====== Exercise text

How to generate full thread stack trace to log on crash

Using Zephyr (cf2149caf2) / nrfSDKConnect on a nrf5340DK board.

I need to know how to get a direct stack trace (with file/line numbers if possible for a debug build).

Currently I only get this type of log output:

[00:51:03.271,972] <err> os: ***** BUS FAULT *****
[00:51:03.277,435] <err> os: Precise data bus error
[00:51:03.283,172] <err> os: BFAR Address: 0x0
[00:51:03.288,482] <err> os: r0/a1: 0x00000000 r1/a2: 0x00033050 r2/a3: 0x00000064
[00:51:03.297,210] <err> os: r3/a4: 0x00000000 r12/ip: 0x00000000 r14/lr: 0x000280cb
[00:51:03.305,877] <err> os: xpsr: 0x61000000
[00:51:03.311,126] <err> os: Faulting instruction address (r15/pc): 0x00030804
[00:51:03.319,030] <err> os: >>> ZEPHYR FATAL ERROR 25: Unknown error on CPU 0
[00:51:03.326,965] <err> os: Current thread: 0x20003990 (unknown)

Finding the function that is related to the instruction address using the build/zephyr/zephyr.map is simple enough, but generally not useful (eg here its in strcpy()...).

Is there a way to get the fault handler to dump the full stack for the active thread? This would be very useful in release code to generate a useful error report (where one can't just attach the debugger!)

(I can get a full core dump, but this is too large for easy recovery in a log, and doesn't give a stack unwind trace directly either)

I see other questions about this on the forum, but haven't seen an answer that provides the stack trace...

============

*Task brief*. Which board is being used in the thread about logging a stack trace on a crash?

====== Material provided

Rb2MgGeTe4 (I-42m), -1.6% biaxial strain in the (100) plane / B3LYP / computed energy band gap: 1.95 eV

============
====== Material provided

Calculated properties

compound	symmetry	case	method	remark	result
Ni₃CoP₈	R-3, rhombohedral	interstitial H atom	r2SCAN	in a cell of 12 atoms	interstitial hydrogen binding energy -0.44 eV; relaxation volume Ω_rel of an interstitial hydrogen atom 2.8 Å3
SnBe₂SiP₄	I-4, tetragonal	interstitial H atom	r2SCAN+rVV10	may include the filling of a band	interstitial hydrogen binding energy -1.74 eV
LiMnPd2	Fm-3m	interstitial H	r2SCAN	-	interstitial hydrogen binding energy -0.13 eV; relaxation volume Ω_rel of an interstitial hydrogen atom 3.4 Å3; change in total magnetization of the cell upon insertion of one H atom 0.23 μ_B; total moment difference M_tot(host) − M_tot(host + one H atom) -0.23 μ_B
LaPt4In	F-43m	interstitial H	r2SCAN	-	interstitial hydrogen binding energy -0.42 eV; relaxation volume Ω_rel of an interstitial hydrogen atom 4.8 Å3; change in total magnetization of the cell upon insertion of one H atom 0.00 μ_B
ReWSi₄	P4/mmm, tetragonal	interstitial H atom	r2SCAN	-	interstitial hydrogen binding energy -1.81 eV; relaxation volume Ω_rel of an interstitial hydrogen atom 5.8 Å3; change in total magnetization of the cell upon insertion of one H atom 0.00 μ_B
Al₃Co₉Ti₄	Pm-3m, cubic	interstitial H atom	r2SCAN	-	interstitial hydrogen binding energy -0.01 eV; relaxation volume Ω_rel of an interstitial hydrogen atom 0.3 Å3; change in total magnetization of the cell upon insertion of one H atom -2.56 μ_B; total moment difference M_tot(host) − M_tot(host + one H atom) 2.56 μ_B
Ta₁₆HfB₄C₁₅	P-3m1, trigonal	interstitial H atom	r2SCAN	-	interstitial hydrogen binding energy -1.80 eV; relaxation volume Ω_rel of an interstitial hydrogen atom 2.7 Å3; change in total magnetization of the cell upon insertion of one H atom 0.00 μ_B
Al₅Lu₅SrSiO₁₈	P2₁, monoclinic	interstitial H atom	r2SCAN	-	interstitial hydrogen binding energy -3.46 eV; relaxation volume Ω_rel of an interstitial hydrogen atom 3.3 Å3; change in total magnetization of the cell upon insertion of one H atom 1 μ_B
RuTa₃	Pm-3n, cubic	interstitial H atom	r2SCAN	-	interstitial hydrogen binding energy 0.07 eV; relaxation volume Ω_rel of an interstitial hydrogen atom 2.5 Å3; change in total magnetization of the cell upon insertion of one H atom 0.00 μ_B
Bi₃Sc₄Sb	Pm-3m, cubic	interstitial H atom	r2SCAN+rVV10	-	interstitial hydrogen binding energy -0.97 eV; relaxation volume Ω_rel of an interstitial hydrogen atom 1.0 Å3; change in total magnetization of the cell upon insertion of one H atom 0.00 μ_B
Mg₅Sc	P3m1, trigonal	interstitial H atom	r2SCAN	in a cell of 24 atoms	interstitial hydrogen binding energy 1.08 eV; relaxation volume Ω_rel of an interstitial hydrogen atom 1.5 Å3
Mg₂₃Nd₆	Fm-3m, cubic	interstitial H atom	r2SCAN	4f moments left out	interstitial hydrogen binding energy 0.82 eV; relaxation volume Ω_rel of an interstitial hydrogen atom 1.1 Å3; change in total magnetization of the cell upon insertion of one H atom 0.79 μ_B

============

*Solution*. An nrf5340DK board.